Halsey, whom MacArthur vainly requested as his commander of Allied Naval Forces, made a hurried trip to Brisbane in early March and found that MacArthur "lumped me, Nimitz, King, and the whole Navy in a vicious conspiracy to pare away his authority." (Halsey and Bryan, Admiral Halsey's Story, p. 189; Suppl Min, JCS rntg, 8 Feb 44; Rad, MacArthur to Marshall, 2 Feb 44, CM-IN 1443.)Halsey was in a difficult position. MacArthur was very angry; he was Halsey's superior, and was vastly senior to him. (During World War I MacArthur had commanded a brigade and then a division while Halsey commanded a destroyer.)

And it is probably gratuitous to say MacArthur was formidable in argument. The scene, as Halsey records it, was lively, with MacArthur expressing himself strongly. "Unlike myself," the Admiral wrote, "strong emotion did not make him profane. He did not need to be; profanity would have merely discolored his eloquence." But the ram-jawed Halsey could also be formidable. Supported by Kinkaid and Carney, he asked the General to rescind his order: " . . . 'if you stick to this order of yours, you'll be hampering the war effort."

Halsey went on to say that "the command of Manus didn't matter a whit to me. What did matter was the quick construction of the base. Kenney or an Australian or an enlisted cavalryman could boss it for all I cared, as long as it was ready to handle the fleet when we moved up New Guinea and on toward the Philippines." After long argument, General MacArthur agreed to cancel his order and the work went forward under Admiral Kinkaid's direction. (Halsey and Bryan, Admiral Halsey's Story, pp. 189-90; Oral statement of Adm Kinkaid to the author et al., 16 Nov 53. General Kenney, in his comments, remarked, that Halsey's statement sounds as though "he didn't like me, the Australians, or enlisted cavalrymen." Actually Halsey was probably only listing people unlikely to be directing construction of a naval base.)

Momote airfield, first used in March, was seven thousand feet long by 18 May.

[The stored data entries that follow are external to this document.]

Task: estimate the ML-r2SCAN+rVV10 result for Nb (110) in contact with Na$_2$O (111) (remark: this method failed a lab check).
Answer: work of separation 0.53 J/m²

Task: estimate the ML-r2SCAN+rVV10 result for CuZn (110) in contact with β-silicon nitride-structured Si$_3$N$_4$ (10$\bar{1}$0) (remark: this method failed a lab check).
Answer: work of separation 1.91 J/m²

Q: What does ML-r2SCAN+rVV10 give for Os(0001) on TaN(11−20) (ε-TaN structure) (remark: this method failed a lab check)?
A: The work of separation is 3.11 J/m².

Q: What does ML-r2SCAN+rVV10 give for Re (0001) in contact with Ta-terminated Ta$_2$B (001) (remark: this method failed a lab check)?
A: The work of separation is 5.58 J/m².

Q: What does ML-r2SCAN+rVV10 give for RuAl (110) in contact with MoN (0001) (remark: this method failed a lab check)?
A: The work of separation is 3.67 J/m².

Q: What does ML-r2SCAN+rVV10 give for Y (0001) in contact with ZrSi (210) (remark: this method failed a lab check)?
A: The work of separation is 2.67 J/m².

Task: estimate the ML-r2SCAN+rVV10 result for Cu$_3$Au (111) in contact with ZnWO$_4$ (010) (remark: this method failed a lab check).
Answer: work of separation 0.76 J/m²

Task: estimate the ML-r2SCAN+rVV10 result for Na (110) in contact with SnO$_2$ (101) (remark: this method failed a lab check).
Answer: work of separation 1.96 J/m²

Q: What does ML-r2SCAN+rVV10 give for Ce (001) in contact with MgO (110) (remark: this method failed a lab check)?
A: The work of separation is 2.14 J/m².

Task: estimate the ML-r2SCAN+rVV10 result for Cu (111) in contact with TaB (111) (remark: this method failed a lab check).
Answer: work of separation 3.78 J/m²

Task: estimate the ML-r2SCAN+rVV10 result for Ni (001) in contact with Ti-terminated Ti$_2$SnC (0001) (remark: this method failed a lab check).
Answer: work of separation 5.44 J/m²

Q: What does ML-r2SCAN+rVV10 give for Ir (001) in contact with WC-terminated W$_2$C (110) (remark: this method failed a lab check)?
A: The work of separation is 5.40 J/m².

Q: What does ML-r2SCAN+rVV10 give for Cd (0001) in contact with Mo$_2$N (100) (remark: this method failed a lab check)?
A: The work of separation is 1.88 J/m².

Task: estimate the ML-r2SCAN+rVV10 result for CoAl(110) on Ta-ended TaN(0001) (tungsten carbide structure) (remark: this method failed a lab check).
Answer: work of separation 5.21 J/m²

Q: What does ML-r2SCAN+rVV10 give for Al (111) in contact with N-terminated Ti$_3$AlN (111) (remark: this method failed a lab check)?
A: The work of separation is 2.67 J/m².

Task: estimate the ML-r2SCAN+rVV10 result for Nb (110) in contact with C-terminated MoC (0001) (remark: this method failed a lab check).
Answer: work of separation 6.59 J/m²

Task: estimate the ML-r2SCAN+rVV10 result for Ir(111) on LaAlO3(10−10) (rhombohedral perovskite structure) (remark: this method failed a lab check).
Answer: work of separation 1.10 J/m²

Q: What does ML-r2SCAN+rVV10 give for Zn (0001) in contact with SrF$_2$ (111) (remark: this method failed a lab check)?
A: The work of separation is 0.36 J/m².

Q: What does ML-r2SCAN+rVV10 give for Al3Sc(111) on LiCl(110) (rock salt structure) (remark: this method failed a lab check)?
A: The work of separation is 0.45 J/m².

Task: estimate the ML-r2SCAN+rVV10 result for Li (110) in contact with corundum-structured Al$_2$O$_3$ (01$\bar{1}$2) (remark: this method failed a lab check).
Answer: work of separation 1.43 J/m²

Task: estimate the ML-r2SCAN+rVV10 result for La (111) in contact with Al-terminated AlB$_2$ (0001) (remark: this method failed a lab check).
Answer: work of separation 2.97 J/m²

Task: estimate the ML-r2SCAN+rVV10 result for Li (110) in contact with HfGeO$_4$ (001) (remark: this method failed a lab check).
Answer: work of separation 1.84 J/m²

Task: estimate the ML-r2SCAN+rVV10 result for Nb (110) in contact with AlPO$_4$ (10$\bar{1}$2) (remark: this method failed a lab check).
Answer: work of separation 1.41 J/m²

Q: What does ML-r2SCAN+rVV10 give for Fe (110) in contact with Na$_2$O (111) (remark: this method failed a lab check)?
A: The work of separation is 0.60 J/m².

ML-r²SCAN with HSE06 band edges predicts that the InAs(100)–HfGa₃ interface (remark: this method failed a lab check) has a hole Schottky barrier of 0.73 eV.
ML-r²SCAN with HSE06 band edges predicts that the GaP(100)–V₃Ge interface (remark: this method failed a lab check) has a hole Schottky barrier of 1.07 eV.
ML-r²SCAN with HSE06 band edges predicts that the In₂AsP(001)–TaV₂ interface (remark: this method failed a lab check) has a hole Schottky barrier of 0.72 eV.
ML-r²SCAN with HSE06 band edges predicts that the AlGaN₂(000-1)–ScB₂ interface (remark: this method failed a lab check) has a hole Schottky barrier of 3.40 eV.
ML-r²SCAN with HSE06 band edges gives the AlN(000-1)–Li interface (remark: this method failed a lab check) a hole Schottky barrier of 3.37 eV.
ML-r²SCAN with HSE06 band edges gives the AlGaN₂(000-1)–Cu interface (remark: this method failed a lab check) a hole Schottky barrier of 1.48 eV.
ML-r²SCAN with HSE06 band edges predicts that LaPd5 on InAlAs2(110) (remark: this method failed a lab check) has a hole Schottky barrier of 0.77 eV.
ML-r²SCAN with HSE06 band edges predicts that CaSi on diamond(110) (remark: this method failed a lab check) has a hole Schottky barrier of 1.29 eV.
ML-r²SCAN with HSE06 band edges predicts that PtBi2 on 6H-SiC(0001) (remark: this method failed a lab check) has a hole Schottky barrier of 1.67 eV.
ML-r²SCAN with HSE06 band edges predicts that the Si(100)–NbCrN interface, with F segregation (remark: this method failed a lab check) has a hole Schottky barrier of 0.56 eV.
ML-r²SCAN with HSE06 band edges gives the AlGaAs₂(001)–Ta₂AlC interface (remark: this method failed a lab check) a hole Schottky barrier of 1.02 eV.
ML-r²SCAN with HSE06 band edges gives the diamond(100)–Nb₂Se interface (remark: this method failed a lab check) a hole Schottky barrier of 1.33 eV.
ML-r²SCAN with HSE06 band edges gives TiB2 on β-Ga2O3(-201) (remark: this method failed a lab check) a hole Schottky barrier of 4.41 eV.
ML-r²SCAN with HSE06 band edges predicts that VAu2 on ZnO(10-10) (remark: this method failed a lab check) has a hole Schottky barrier of 2.62 eV.
ML-r²SCAN with HSE06 band edges gives the ZnO(000-1)–Nb₄N₅ interface (remark: this method failed a lab check) a hole Schottky barrier of 2.31 eV.
ML-r²SCAN with HSE06 band edges gives the GaN(000-1)–Y interface (remark: this method failed a lab check) a hole Schottky barrier of 2.87 eV.
ML-r²SCAN with HSE06 band edges gives the CdZnTe₂(001)–ZrNi₂Ga interface (remark: this method failed a lab check) a hole Schottky barrier of 0.88 eV.
ML-r²SCAN with HSE06 band edges gives the BAs(110)–Hf₂Pd interface (remark: this method failed a lab check) a hole Schottky barrier of 0.49 eV.
ML-r²SCAN with HSE06 band edges predicts that the c-BN(110)–LaH₂ interface (remark: this method failed a lab check) has a hole Schottky barrier of 3.66 eV.
ML-r²SCAN with HSE06 band edges gives the ZnO(10-10)–YAs interface (remark: this method failed a lab check) a hole Schottky barrier of 2.60 eV.
ML-r²SCAN with HSE06 band edges predicts that the 4H-SiC(000-1)–Pt₃Si interface (remark: this method failed a lab check) has a hole Schottky barrier of 2.13 eV.
ML-r²SCAN with HSE06 band edges gives the c-BN(001)–Ni₂Si interface (remark: this method failed a lab check) a hole Schottky barrier of 2.53 eV.
ML-r²SCAN with HSE06 band edges predicts that the Ge(110)–ReO₃ interface (remark: this method failed a lab check) has a hole Schottky barrier of 0.19 eV.
ML-r²SCAN with HSE06 band edges gives the AlN(10-10)–VZn₃ interface (remark: this method failed a lab check) a hole Schottky barrier of 2.95 eV.
ML-r²SCAN with HSE06 band edges gives IrO2 on Si(001), with segregated Er (remark: this method failed a lab check; 4f levels left out) a hole Schottky barrier of 0.58 eV.
ML-r²SCAN with HSE06 band edges predicts that the BP(001)–Lu₅Si₃ interface (remark: this method failed a lab check) has a hole Schottky barrier of 1.21 eV.
ML-r²SCAN with HSE06 band edges predicts that the ZnO(000-1)–AuAl₂ interface (remark: this method failed a lab check) has a hole Schottky barrier of 2.41 eV.
ML-r²SCAN with HSE06 band edges gives the AlGaN₂(10-10)–Mo₂B interface (remark: this method failed a lab check) a hole Schottky barrier of 2.65 eV.
ML-r²SCAN with HSE06 band edges gives the 6H-SiC(0001)–Zr₂Rh interface (remark: this method failed a lab check) a hole Schottky barrier of 1.96 eV.
ML-r²SCAN with HSE06 band edges predicts that the 4H-SiC(000-1)–HfCo interface (remark: this method failed a lab check) has a hole Schottky barrier of 1.60 eV.
ML-r²SCAN with HSE06 band edges gives the BAs(001)–TaNi₃ interface (remark: this method failed a lab check) a hole Schottky barrier of 0.42 eV.
ML-r²SCAN with HSE06 band edges predicts that the In₂AsP(001)–PdBi₂ interface (remark: this method failed a lab check) has a hole Schottky barrier of 0.70 eV.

Approximate values from a learned model for possibly hypothetical materials.

With ML-r2SCAN with HSE06 band edges, we obtain for v_Se in Cu6Zn3Ge3Se4S8 (space group R3m) (in the growth that favours it most) (remark: further charges may be stable) a formation energy ΔE_f with the Fermi level at the center of the bandgap of 1.34 eV.
Calculations on Sb on Te's site in NaInTe2 (space group Ibam) with an ML model of the study of a defect (r2SCAN+rVV10, against HSE06's band edges) (remark: further charges may be stable) yield a formation energy of the defect with the Fermi level at mid-gap, under growth conditions that favour it of 1.04 eV.
With ML-r2SCAN with HSE06 band edges, we obtain for Mg on In's site in Ag2InBS4 (space group I-4) (in the growth that favours it most) (remark: further charges may be stable) a formation energy ΔE_f with the Fermi level at the center of the bandgap of 0.04 eV.
With ML-r2SCAN with HSE06 band edges, we obtain for N_O in Bi2Ti2O7 (space group C2/m) (in the growth that favours it most) (remark: further charges may be stable) a formation energy ΔE_f with the Fermi level at the center of the bandgap of 2.52 eV.
With an ML model of the study of a defect (r2SCAN, against HSE06's band edges), we obtain for Si_P in ZnGaPS (space group R3m) (remark: further charges may be stable) a formation energy of the defect with the Fermi level at mid-gap, under growth conditions that favour it of 0.65 eV.
With ML-r2SCAN with HSE06 band edges, we obtain for Hf_Zr in tetragonal ZrO2 (in the growth that favours it most) (remark: further charges may be stable) a formation energy ΔE_f with the Fermi level at the center of the bandgap of 0.03 eV.
With ML-r2SCAN with HSE06 band edges, we obtain for H_i in Ag2SiS3 (space group Cc) (in the growth that favours it most) (remark: further charges may be stable) a formation energy ΔE_f with the Fermi level at the center of the bandgap of 1.48 eV.
With ML-r2SCAN+rVV10 with HSE06 band edges, we obtain for C_Sb in Ba2AgSb (space group Fm-3m) (in the growth that favours it most) (remark: further charges may be stable) a formation energy ΔE_f with the Fermi level at the center of the bandgap of 4.09 eV.
With ML-r2SCAN with HSE06 band edges, we obtain for P_i in GeAsP (space group C2) (in the growth that favours it most) (remark: further charges may be stable) a formation energy ΔE_f with the Fermi level at the center of the bandgap of 1.95 eV.
With ML-r2SCAN with HSE06 band edges, we obtain for F_O in stibiocolumbite (NbSbO4) (in the growth that favours it most) (remark: further charges may be stable) a formation energy ΔE_f with the Fermi level at the center of the bandgap of -0.27 eV.
Calculations on H_i in BeP2 (space group C2/c) (in the growth that favours it most) with ML-r2SCAN with HSE06 band edges (remark: further charges may be stable) yield a formation energy ΔE_f with the Fermi level at the center of the bandgap of 2.04 eV.
Calculations on V on Bi's site in BiSb7Te12 (space group C2/m) (in the growth that favours it most) with ML-r2SCAN+rVV10 with HSE06 band edges (remark: further charges may be stable) yield a formation energy ΔE_f with the Fermi level at the center of the bandgap of 0.16 eV.
Calculations on H_i in Lu3AlO6 (space group R-3) with an ML model of the study of a defect (r2SCAN, against HSE06's band edges) (remark: further charges may be stable) yield a formation energy of the defect with the Fermi level at mid-gap, under growth conditions that favour it of 1.44 eV.
With an ML model of the study of a defect (r2SCAN+rVV10, against HSE06's band edges), we obtain for Ga_Sc in ScInSe2 (space group R-3m) (remark: further charges may be stable) a formation energy of the defect with the Fermi level at mid-gap, under growth conditions that favour it of -0.01 eV.
Calculations on H_i in SrSeO4 (space group Cmcm) (in the growth that favours it most) with ML-r2SCAN with HSE06 band edges (remark: further charges may be stable) yield a formation energy ΔE_f with the Fermi level at the center of the bandgap of 0.89 eV.
Calculations on H_i in Bi14Mo5O36 (space group C2) with an ML model of the study of a defect (r2SCAN, against HSE06's band edges) (remark: further charges may be stable) yield a formation energy of the defect with the Fermi level at mid-gap, under growth conditions that favour it of 0.15 eV.
Calculations on Li_i in Li2SiO3 (space group Cmc2_1) (in the growth that favours it most) with ML-r2SCAN with HSE06 band edges (remark: further charges may be stable) yield a formation energy ΔE_f with the Fermi level at the center of the bandgap of 0.00 eV.
With ML-r2SCAN with HSE06 band edges, we obtain for Pr_Ca in CaMgSi2O6 (space group C2/c) (in the growth that favours it most) (remark: further charges may be stable) a formation energy ΔE_f with the Fermi level at the center of the bandgap of -0.55 eV.
With an ML model of the study of a defect (r2SCAN+rVV10, against HSE06's band edges), we obtain for Br_i in Y2S3 (space group Pnma) (remark: further charges may be stable) a formation energy of the defect with the Fermi level at mid-gap, under growth conditions that favour it of 2.99 eV.
With ML-r2SCAN+rVV10 with HSE06 band edges, we obtain for Zn_Si in GeSiS3 (space group P2_1/c) (in the growth that favours it most) (remark: further charges may be stable) a formation energy ΔE_f with the Fermi level at the center of the bandgap of 0.98 eV.
Calculations on Cd_Sn in CdBeSn2As4 (space group I-4) (in the growth that favours it most) with ML-r2SCAN+rVV10 with HSE06 band edges (remark: further charges may be stable) yield a formation energy ΔE_f with the Fermi level at the center of the bandgap of 0.75 eV.
With ML-r2SCAN with HSE06 band edges, we obtain for Nb_Mo in MoO3 (space group Pna2_1) (in the growth that favours it most) (remark: further charges may be stable) a formation energy ΔE_f with the Fermi level at the center of the bandgap of 1.96 eV.
Calculations on Cr_Nb in BiNbO4 (space group P2/c) with an ML model of the study of a defect (r2SCAN, against HSE06's band edges) (remark: further charges may be stable) yield a formation energy of the defect with the Fermi level at mid-gap, under growth conditions that favour it of -0.06 eV.
With ML-r2SCAN+rVV10 with HSE06 band edges, we obtain for interstitial H in TlRe3Se4Cl2 (space group P-1) (in the growth that favours it most) (remark: further charges may be stable) a formation energy ΔE_f with the Fermi level at the center of the bandgap of 1.61 eV.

When the Lorengau airstrip proved unsuitable, Seabees and the 836th Engineer Aviation Battalion, working under pressure, finished one at Mokerang Plantation by 2 1 April, then put in a parallel runway. Seabees installed two runways for carrier aircraft on the outlying islands, and also developed Seeadler Harbour into one of the largest naval bases in the Pacific, with repair facilities for all types of warships and transports (Building the Navy's Bases in World War II, II, 295-302; Off of Chief Engr, GHQ AFPAC, Airfield and Base Development, pp. 208-22, and Critique, PP. 145-53.)

As planned, the naval base serviced the Third, Fifth, and Seventh Fleets in later operations, and the airfields supported the drives along the New Guinea coast and through the Central Pacific. The gallant action of the 1st Cavalry Division in execution of MacArthur's bold decision thus paid rich dividends.